My own difficulty talking is stuttering. What it is, is an arhythmia. Why is arhythmia a problem? Rhythm synchs us up with our listener. We both enter into a pulsation that carries us both out of ourselves, and out of the present. BUM bum bum bum BUM bum bum bum BUM bum bum bum BUM bum–even if I died while writing that, if I were capable of rhythm — i.e. facile at it — not a stutterer — you would know what would come next, after my death — bum bum.
My friend Avis is so nice she is nothing but engaging, appealing rhythms which she assimilated unconsciously in childhood. When I hear her talk I can always tell who actually said what she said, and she appears something like a human being muted by an enormous puppet costume, unable to express herself in language at all, though from deep within her suit I can hear the animal expressions of emotion — sadness, anger and ecstasy.
David was so traumatized that all he hears when he talks is the scolding voices of his parents threatening to destroy him. He can’t get a word out, he is so choked with terror so instead he produces sentence after sentence which conceal him from his own fear, or I should say attempt to, like someone with chattering teeth saying that he is quite, quite fine. If he could ever stop being afraid of what he was about to say he would find what he was saying was different than what he thought or feared or imagined he was saying. Much simpler, more beautiful, as clear as a bell.
My friend Richie is deeply, deeply silent, like a thousand-year old stone on a forest floor. What does he have to say? What do we want him to say? Does he know? Do we know? If he could ever gather himself together and give speech to himself I am sure it would strike me with the force of a command that I had been waiting for my whole life, like a sentinel on duty who finally received his orders. Sometimes I look him in the eyes wondering if that moment will come and if it comes if the order will be “STAY AT YOUR POST!” or “MARCH!” or something I can’t imagine yet because it has yet to be communicated to me, or perhaps a message for someone else entirely.

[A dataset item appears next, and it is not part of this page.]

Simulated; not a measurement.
{"formula": "Ta2MoSe4S2", "space_group": "P3m1", "property": "relaxed structure and formation energy", "method": {"name": "r²SCAN+rVV10", "program": "dft", "known_error": "On layered crystals in our tests, it missed measured formation enthalpies by 0.08 eV per atom and volumes by 1.9% on average. Its competing phases and elements may have used any of our builds. Put on one zero, their energies agreed within 0.13 meV per atom in nine of ten, but about one magnetic run in fifty ended in another state."}, "notes": ["A learned potential took the relaxation's first steps, and DFT finished it. No distortion of lower symmetry was looked for, except any that an order of spins or orbitals brings, so the crystal may be unstable against one.", "The values with spin–orbit coupling rest on a further run, with no atom moved and the spins started along c. All the others leave it out.", "The hull is built from a list of measured and predicted phases of these elements, in the same method. Most of those were relaxed by a learned potential and then loosely by DFT, which in a few left the potential's cell as it was.", "In our tests the cohesive energies of 22 transition metals missed by 0.4 eV per atom on average, and a compound carries its elements' errors in proportion.", "The states at the Fermi level are averaged over about 0.1 eV.", "A label such as Ta1 counts that element's sites, in the structure's order.", "The formation energy is relative to bcc Ta, bcc Mo, trigonal Se and orthorhombic S₈.", "Our list of phases has no other structure of this formula, so none was compared.", "The magnetic orders were compared without spin–orbit coupling, which is strong on Ta, and can change which is lowest.", "r²SCAN+rVV10 can give a metal moments that are too large, or that the real one lacks, and can choose the wrong order."], "caution": "Some of these results are doubtful; see the notes after them.", "structure": {"cell": {"a": 3.359, "c": 19.779}, "sites": [["Ta", "1a", 0, 0, 0], ["Ta", "1b", "1/3", "2/3", 0.3323], ["Mo", "1a", 0, 0, 0.6518], ["Se", "1a", 0, 0, 0.2466], ["Se", "1a", 0, 0, 0.4182], ["Se", "1b", "1/3", "2/3", 0.0858], ["Se", "1b", "1/3", "2/3", 0.9141], ["S", "1b", "1/3", "2/3", 0.5759], ["S", "1b", "1/3", "2/3", 0.7277]], "relaxed_in": "r²SCAN+rVV10", "before_relaxation": {"source": "a calculated one from the Alexandria database", "space_group": "P3m1", "cell": {"a": 3.38, "c": 21.378}, "sites": [["Ta", "1a", 0, 0, 0], ["Ta", "1b", "1/3", "2/3", 0.3331], ["Mo", "1a", 0, 0, 0.6541], ["Se", "1a", 0, 0, 0.2531], ["Se", "1a", 0, 0, 0.413], ["Se", "1b", "1/3", "2/3", 0.08], ["Se", "1b", "1/3", "2/3", 0.92], ["S", "1b", "1/3", "2/3", 0.5836], ["S", "1b", "1/3", "2/3", 0.7246]]}}, "values": {"formation_energy_eV_per_atom": -0.897, "energy_above_hull_meV_per_atom": 74, "cohesive_energy_eV_per_atom": 5.3, "band_gap_eV": 0.0, "states_at_fermi_level_per_eV_per_atom": 0.28, "unenhanced_sommerfeld_coefficient_mJ_per_K2_per_mol_of_atoms": 0.65, "density_g_per_cm3": 7.2, "volume_Å3_per_atom": 21.48, "magnetic_order": "ferromagnetic", "kind_of_order_is_decided_in_this_method": false, "net_moment_μB_per_formula_unit": 1.58, "formation_energy_with_spin_orbit_eV_per_atom": -0.896, "band_gap_with_spin_orbit_eV": 0.0, "states_at_fermi_level_with_spin_orbit_per_eV_per_atom": 0.32, "dimensions_of_bonding": 2, "is_polar": true, "nearest_neighbours_Å": {"Mo–S": 2.45, "Ta–Se": 2.58}, "neighbours": {"Ta1 and Ta2": "6 Se at 2.58 Å and 6 Ta at 3.36 Å [TaSe₆ trigonal prism]", "Mo": "6 S at 2.45 Å and 6 Mo at 3.36 Å [MoS₆ trigonal prism]", "Se1, Se2, Se3 and Se4": "3 Ta at 2.58 Å", "S1 and S2": "3 Mo at 2.45 Å"}, "lowest_mixture_of_other_formulas": [{"formula": "TaMoSe4", "space_group": "Pm", "share_of_atoms": 0.553, "formation_energy_eV_per_atom": -0.851, "structure_is_from": "our own calculations"}, {"formula": "Ta27S50", "space_group": "P1", "share_of_atoms": 0.323, "formation_energy_eV_per_atom": -1.245, "structure_is_from": "the Materials Project"}, {"formula": "TaSe3", "space_group": "P2_1/m", "share_of_atoms": 0.067, "formation_energy_eV_per_atom": -0.762, "structure_is_from": "the Materials Project"}, {"formula": "Mo3Se4S2", "space_group": "Cmcm", "share_of_atoms": 0.057, "formation_energy_eV_per_atom": -0.834, "structure_is_from": "our own calculations"}], "energy_above_that_mixture_meV_per_atom": 74}, "notes_on_the_results": {"notes": ["Through its 6 Se, each Ta shares edges with 6 Ta. Through its 6 S, Mo shares edges with 6 Mo.", "The strongest bonds, judged by their lengths, form layers, and the shortest contact between those is Se–S at 3.67 Å.", "The magnetic order is undecided, since the lowest states are too close to rank with confidence.", "Its electrons could fill whole bands, but these overlap the next by at least 0.88 eV."]}, "run_times": {"relaxation_and_ground_state": ["The learned potential PET-MAD, first guess at the structure, which DFT may not use (9 atoms): 16 s on 4 vCPUs (Intel Xeon).", "r²SCAN+rVV10 single point, 9 runs (9 atoms): from 13 s (225 k-points, light settings) to 62 s (216 k-points, spin-polarised, light settings) on 4 vCPUs, summing to 4.8 min.", "r²SCAN+rVV10 single point, 15 runs (spin-polarised, light settings): from 7 s (9 atoms, 288 k-points) to 3.7 min (36 atoms, 72 k-points) on 16 vCPUs, summing to 11 min.", "r²SCAN+rVV10 relaxation, 7 runs (spin-polarised): from 17 s (18 atoms, 121 k-points, 2 steps) to 52 s (18 atoms, 225 k-points, 5 steps) on 16 vCPUs, summing to 4.0 min.", "r²SCAN+rVV10 single point with band energies (9 atoms, 450 k-points, bands at 161 k-points, spin-polarised): 43 s on 16 vCPUs (Intel Xeon).", "r²SCAN+rVV10 single point with density of states (9 atoms, 144 k-points, 1,152-point k-mesh for the density of states, spin-polarised): 36 s on 16 vCPUs (Intel Xeon).", "r²SCAN+rVV10+SOC single point with density of states (9 atoms, 144 k-points, 1,152-point k-mesh for the density of states): 2.6 min on 16 vCPUs (Intel Xeon).", "Together these used 5.2 vCPU-hours."]}}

The four of us together miscommunicate in exactly twelve different unsuccessful ways.
Me talking to Avis
Me talking to David
Me talking to Richie.
Richie talking to Avis, Richie talking to me, Richie talking to David.
David talking to Avis, David, talking to me, David talking to Richard.
Richard, me, David, Avis each talking to ourself
Each way of communicating a failure in its own entirely distinct, unique, wonderful way.
Those 12 ways together are like a single word that hovers on the tip of God’s tongue, frustratingly close to expression, tantalizing and yet far.